The reported sales are described as non-discretionary transactions to cover tax withholding obligations arising from RSU settlements, which is a common liquidity action for executives at vesting. Aggregate dispositions total 46,253 shares executed at weighted-average prices of $38.7766 and $39.4387, with execution price ranges provided. After the transactions and a transfer of 47,503 shares to the Phillips Family Trust, Mr. Phillips retains substantial economic exposure through 683,425 directly held Class A shares and 1,117,416 shares held indirectly. For investors, these are routine, non-strategic liquidity events rather than corporate action signals.
TL;DR: Transactions align with standard post-vesting tax-withholding practice; disclosure includes trust transfer detail.

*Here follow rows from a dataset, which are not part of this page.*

Simulation summary

compound & symmetry & system & functional & remark & result \\
\hline
tetragonal TiMg & #129 & - & r2SCAN & - & rigidity modulus 31 GPa; modulus of elasticity 80 GPa \\
triclinic Mo$_7$CoBa$_{24}$O$_{48}$ & #2 & - & r2SCAN & the magnetic order is undecided & max. atomic moment 1.77 Bohr magnetons; magnetization 0.03 T; min(E$_{non}$-FM) − E$_{FM}$ 0.0 meV per magnetic atom \\
orthorhombic GeO (germanium(II) oxide) & #19 & - & r2SCAN & - & average volume per atom 15.5 A^3/atom \\
Mg2CdZnSe4 & I-42m & (102) surface & r2SCAN & - & E$_{vac}$ − E$_{VBM}$ 6.24 eV \\
orthorhombic Pb$_8$Mn$_{11}$ (1 0 0) surface & #62 & - & r2SCAN & on the Mn side of (100), next to Mn, at a higher saddle than the lowest, with the bond at 1.11 Å & H$_2$ dissociation TS energy (r2SCAN) 0.17 eV \\
orthorhombic Ba$_5$P$_2$O$_2$ (1 0 0) surface & #46 & - & r2SCAN & - & γ$_{surf}$ 0.50 J/m2 \\
triclinic V$_3$NiO$_8$ & #1 & - & r2SCAN+U & - & average volume per atom 11.4 A^3/atom \\
rhombohedral V$_7$Ta$_6$ & #166 & - & r2SCAN, harmonic & - & frequency of the lowest-lying optic mode at the Brillouin-zone centre (r²SCAN, imaginary taken as negative) 74 cm⁻¹; highest Γ-point phonon frequency without LO-TO splitting (r2SCAN) 349 cm⁻¹; minimum r2SCAN phonon frequency at cell-doubling zone-boundary points (negative if imaginary) 38 cm⁻¹; phonon ω$_{min}$ (r2SCAN, negative if imaginary, else 0) 0 cm⁻¹; highest frequency in the r²SCAN phonon dispersion 349 cm⁻¹; r²SCAN mean phonon frequency 184 cm⁻¹ \\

The Form 4 discloses that shares were sold in multiple transactions to satisfy tax obligations from RSU settlements and provides price ranges and weighted-average prices, which supports transparency. The filing also documents the transfer of 47,503 shares to the Phillips Family Trust and identifies the trust as an indirect holder, clarifying potential shared control. The signature by an attorney-in-fact is properly noted. No indications of rule 10b5-1 plan usage are present in the filing text.